◆ **Instructions to follow**
According to the text on BigQuery and dbt, what is the maximum number of clustering columns?

◆ **Text block**
BigQuery + dbt Features
- Native Integration: Direct SQL execution
- Partitioning: Time and integer-based partitioning
- Clustering: Column-based data organization
- Materialized Views: Pre-computed aggregations
- Slot Management: Compute resource allocation
Partitioning in BigQuery
BigQuery supports several partitioning strategies:
- Day-partitioned: Partition by date column
- Hour-partitioned: Partition by timestamp (hour granularity)
- Integer-range: Partition by integer column
- Ingestion-time: Partition by data insertion time
Clustering in BigQuery
Clustering organizes data within partitions:
- Up to 4 clustering columns
- Automatic re-clustering
- Improved query performance
- Reduced costs
Cost Optimization
BigQuery pricing factors:
- Storage: $0.02/GB/month
- Query: $5/TB scanned
- Streaming: $0.01/200MB
- Slots: Variable pricing
Best Practices for BigQuery
- Always partition large tables
- Cluster by query patterns - filter/join columns
- Use incremental models - minimize data scanned
- Partition expiration - manage storage costs
- Use materialized views - for frequent aggregations
- Monitor slot usage - optimize compute resources
- Use dry runs - estimate query costs
- Leverage caching - reduce repeated queries
Code Examples
BigQuery Profile Configuration
# profiles.yml
my_profile:
target: dev
outputs:
dev:
type: bigquery
method: oauth
project: my-gcp-project
dataset: dbt_dev
threads: 8
timeout_seconds: 300
location: US
priority: interactive
retries: 1
maximum_bytes_billed: 1000000000 # 1GB limit
prod:
type: bigquery
method: service-account
project: my-gcp-project
dataset: analytics_prod
threads: 16
timeout_seconds: 600
location: US
priority: batch
retries: 3
maximum_bytes_billed: 100000000000 # 100GB limit
Partitioned Model
-- models/marts/fct_orders.sql
{{
config(
materialized='incremental',
unique_key='order_id',
partition_by={
"field": "order_date",
"data_type": "date",
"granularity": "day"

◆ **Dataset extract**
Relaxed structures: CdB2ZrO6

In CdB2ZrO6, one B atom in 8 was replaced by Si, Zn or Ge. All runs used one cell of 40 atoms, in which the atoms and the lattice relaxed.

CdB2ZrO6 (R-3), relaxed in PBE (VASP):
{"group": "R-3", "cell": {"a": 4.96, "c": 15.98}, "sites": [["B", "6c", 0, 0, 0.2454], ["Cd", "3a", 0, 0, 0], ["O", "18f", 0.03, 0.7366, 0.2449], ["Zr", "3b", 0, 0, 0.5]]}

Si substituting for B in CdB2ZrO6 (R-3), 1 in 8, spin-polarized, relaxed in PBE (VASP):
{"group": "R3", "cell": {"a": 10.034, "c": 15.895}, "sites": [["B", "3a", 0, 0, 0.2504], ["B", "9b", 0.0009, 0.4966, 0.7537], ["B", "9b", 0.0029, 0.4995, 0.2431], ["Cd", "3a", 0, 0, 0.9891], ["Cd", "9b", 0.1675, 0.8296, 0.3328], ["O", "9b", 0.0153, 0.366, 0.7546], ["O", "9b", 0.0208, 0.8553, 0.7542], ["O", "9b", 0.0261, 0.8271, 0.0888], ["O", "9b", 0.0362, 0.1835, 0.5763], ["O", "9b", 0.0403, 0.6884, 0.5769], ["O", "9b", 0.1397, 0.4557, 0.576], ["O", "9b", 0.1425, 0.0098, 0.2488], ["O", "9b", 0.1833, 0.7066, 0.0867], ["Si", "3a", 0, 0, 0.7864], ["Zr", "3a", 0, 0, 0.4969], ["Zr", "9b", 0.1722, 0.8237, 0.8337]]}

Zn substituting for B in CdB2ZrO6 (R-3), 1 in 8, spin-polarized, relaxed in PBE (VASP):
{"group": "R3", "cell": {"a": 10.005, "c": 15.955}, "sites": [["B", "3a", 0, 0, 0.2431], ["B", "9b", 0.002, 0.5018, 0.2492], ["B", "9b", 0.0037, 0.4949, 0.7578], ["Cd", "3a", 0, 0, 0.0016], ["Cd", "9b", 0.0234, 0.5133, 0.998], ["O", "9b", 0.0007, 0.8247, 0.7505], ["O", "9b", 0.0131, 0.3151, 0.0888], ["O", "9b", 0.0269, 0.8268, 0.0921], ["O", "9b", 0.0359, 0.1832, 0.5852], ["O", "9b", 0.0362, 0.6874, 0.5817], ["O", "9b", 0.1484, 0.0225, 0.2447], ["O", "9b", 0.1506, 0.4614, 0.5788], ["O", "9b", 0.1888, 0.1417, 0.4261], ["Zn", "3a", 0, 0, 0.7024], ["Zr", "3a", 0, 0, 0.5005], ["Zr", "9b", 0.0111, 0.5107, 0.4979]]}

Ge substituting for B in CdB2ZrO6 (R-3), 1 in 8, spin-polarized, relaxed in PBE (VASP):
{"group": "R3", "cell": {"a": 10.05, "c": 15.946}, "sites": [["B", "3a", 0, 0, 0.2516], ["B", "9b", 0.0006, 0.4997, 0.2423], ["B", "9b", 0.161, 0.3334, 0.0874], ["Cd", "3a", 0, 0, 0.9946], ["Cd", "9b", 0.1674, 0.8298, 0.3325], ["Ge", "3a", 0, 0, 0.7943], ["O", "9b", 0.0148, 0.3645, 0.7541], ["O", "9b", 0.0232, 0.846, 0.7516], ["O", "9b", 0.0292, 0.8307, 0.0896], ["O", "9b", 0.038, 0.1866, 0.5754], ["O", "9b", 0.0398, 0.6867, 0.577], ["O", "9b", 0.1422, 0.0094, 0.2495], ["O", "9b", 0.145, 0.4603, 0.5742], ["O", "9b", 0.1848, 0.7081, 0.0877], ["Zr", "3a", 0, 0, 0.4977], ["Zr", "9b", 0.1724, 0.8217, 0.8327]]}

Relaxed structures: HfFeAuSi2

In HfFeAuSi2, a fraction x of the Fe atoms was replaced by Cr. Every composition used one cell of 15 atoms with 3 of these sites, and the atoms and the lattice relaxed.

HfFeAuSi2 (I-4m2), relaxed in r2SCAN (VASP):
{"group": "I-4m2", "cell": {"a": 3.799, "c": 10.288}, "sites": [["Au", "2c", 0, 0.5, 0.25], ["Fe", "2d", 0, 0.5, 0.75], ["Hf", "2a", 0, 0, 0], ["Si", "4e", 0, 0, 0.3901]]}

HfFeAuSi2 (I-4m2), relaxed in PBEsol (GPAW):
{"group": "I-4m2", "cell": {"a": 3.797, "c": 10.315}, "sites": [["Au", "2c", 0, 0.5, 0.25], ["Fe", "2d", 0, 0.5, 0.75], ["Hf", "2a", 0, 0, 0], ["Si", "4e", 0, 0, 0.3903]]}

Hf3Cr2FeAu3Si6 (F222), spin-polarized, relaxed in PBEsol (GPAW):
{"group": "F222", "cell": {"a": 5.442, "b": 10.408, "c": 16.295}, "sites": [["Au", "4c", 0.25, 0.25, 0.25], ["Au", "8h", 0.25, 0.25, 0.5836], ["Cr", "8h", 0.25, 0.25, 0.0837], ["Fe", "4d", 0.25, 0.25, 0.75], ["Hf", "4a", 0, 0, 0], ["Hf", "8g", 0, 0, 0.3333], ["Si", "8f", 0, 0.1083, 0.5], ["Si", "16k", 0.0059, 0.109, 0.831]]}

HfCrAuSi2 (I-4m2), spin-polarized, relaxed in r2SCAN (VASP):
{"group": "I-4m2", "cell": {"a": 3.869, "c": 10.765}, "sites": [["Au", "2d", 0, 0.5, 0.75], ["Cr", "2c", 0, 0.5, 0.25], ["Hf", "2a", 0, 0, 0], ["Si", "4e", 0, 0, 0.3952]]}

HfCrAuSi2 (started in I-4m2), spin-polarized, relaxed in PBEsol (GPAW):
{"group": "F222", "cell": {"a": 5.457, "b": 5.458, "c": 10.463}, "sites": [["Au", "4d", 0.25, 0.25, 0.75], ["Cr", "4c", 0.25, 0.25, 0.25], ["Hf", "4a", 0, 0, 0], ["Si", "8g", 0, 0, 0.3916]]}

Relaxed structures: Ni3Fe

The outermost plane of Ni on both faces of a (111) film of Ni3Fe was replaced by Co, Pd or Pt. The film has 20 atoms in its cell. They relaxed, at the in-plane lattice that an earlier step gave it.

A (111) film of Ni3Fe, about 10 Å thick, spin-polarized, relaxed in PBE (VASP):
20
Lattice="5.0082 0 0 -2.5041 4.3372 0 0 0 21.1784" pbc="T T F"
Fe 2.504 1.446 6.539
Ni 0 1.455 6.53
Ni -1.244 3.61 6.53
Ni 1.244 3.61 6.53
Fe 0 2.891 8.501
Ni 1.25 0.722 8.552
Ni 3.758 0.722 8.552
Ni 2.504 2.893 8.552
Fe 0 0 10.589
Ni 2.504 0 10.589
Ni -1.252 2.169 10.589
Ni 1.252 2.169 10.589
Ni 0 1.444 12.626
Ni -1.254 3.615 12.626
Ni 1.254 3.615 12.626
Fe 2.504 1.446 12.678
Ni 1.26 0.728 14.649
Ni 3.748 0.728 14.649
Fe 0 2.891 14.64
Ni 2.504 2.882 14.649

A (111) film of Ni3Fe, about 10 Å thick, with Co for the outermost Ni, spin-polarized, relaxed in PBE (VASP):
20
Lattice="5.0082 0 0 -2.5041 4.3372 0 0 0 21.1183" pbc="T T F"
Co 0 1.441 6.498
Fe 2.504 1.446 6.487
Co -1.256 3.617 6.498
Co 1.256 3.617 6.498
Ni 1.258 0.726 8.509
Ni 3.751 0.726 8.509
Fe 0 2.891 8.471
Ni 2.504 2.885 8.509
Fe 0 0 10.559
Ni 2.504 0 10.559
Ni -1.252 2.169 10.559
Ni 1.252 2.169 10.559
Fe 2.504 1.446 12.647
Ni 0 1.452 12.609
Ni -1.246 3.611 12.609
Ni 1.246 3.611 12.609
Co 1.248 0.721 14.62
Co 3.76 0.721 14.62
Fe 0 2.891 14.631
Co 2.504 2.896 14.62

A (111) film of Ni3Fe, about 10 Å thick, with Pd for the outermost Ni, spin-polarized, relaxed in PBE (VASP):
20
Lattice="5.0082 0 0 -2.5041 4.3372 0 0 0 21.1183" pbc="T T F"
Pd 0 1.447 6.247
Pd -1.251 3.614 6.247
Pd 1.251 3.614 6.247
Fe 2.504 1.446 6.553
Ni 1.248 0.72 8.533
Ni 3.76 0.72 8.533
Fe 0 2.891 8.463
Ni 2.504 2.896 8.533
Fe 0 0 10.559
Ni 2.504 0 10.559
Ni -1.252 2.169 10.559
Ni 1.252 2.169 10.559
Ni 0 1.441 12.586
Ni -1.256 3.617 12.586
Ni 1.256 3.617 12.586
Fe 2.504 1.446 12.655
Fe 0 2.891 14.565
Pd 1.253 0.723 14.871
Pd 3.755 0.723 14.871
Pd 2.504 2.89 14.871

A (111) film of Ni3Fe, about 10 Å thick, with Pt for the outermost Ni, spin-polarized, relaxed in PBE (VASP):
20
Lattice="5.0082 0 0 -2.5041 4.3372 0 0 0 21.1183" pbc="T T F"
Pt 0 1.447 6.288
Pt -1.251 3.614 6.288
Pt 1.251 3.614 6.288
Fe 2.504 1.446 6.393
Ni 1.258 0.726 8.534
Ni 3.75 0.726 8.534
Fe 0 2.891 8.486
Ni 2.504 2.884 8.534
Fe 0 0 10.559
Ni 2.504 0 10.559
Ni -1.252 2.169 10.559
Ni 1.252 2.169 10.559
Fe 2.504 1.446 12.632
Ni 0 1.453 12.584
Ni -1.246 3.611 12.584
Ni 1.246 3.611 12.584
Fe 0 2.891 14.725
Pt 1.253 0.724 14.831
Pt 3.755 0.724 14.831
Pt 2.504 2.89 14.831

◆ **Exercise answer**
Up to 4 clustering columns.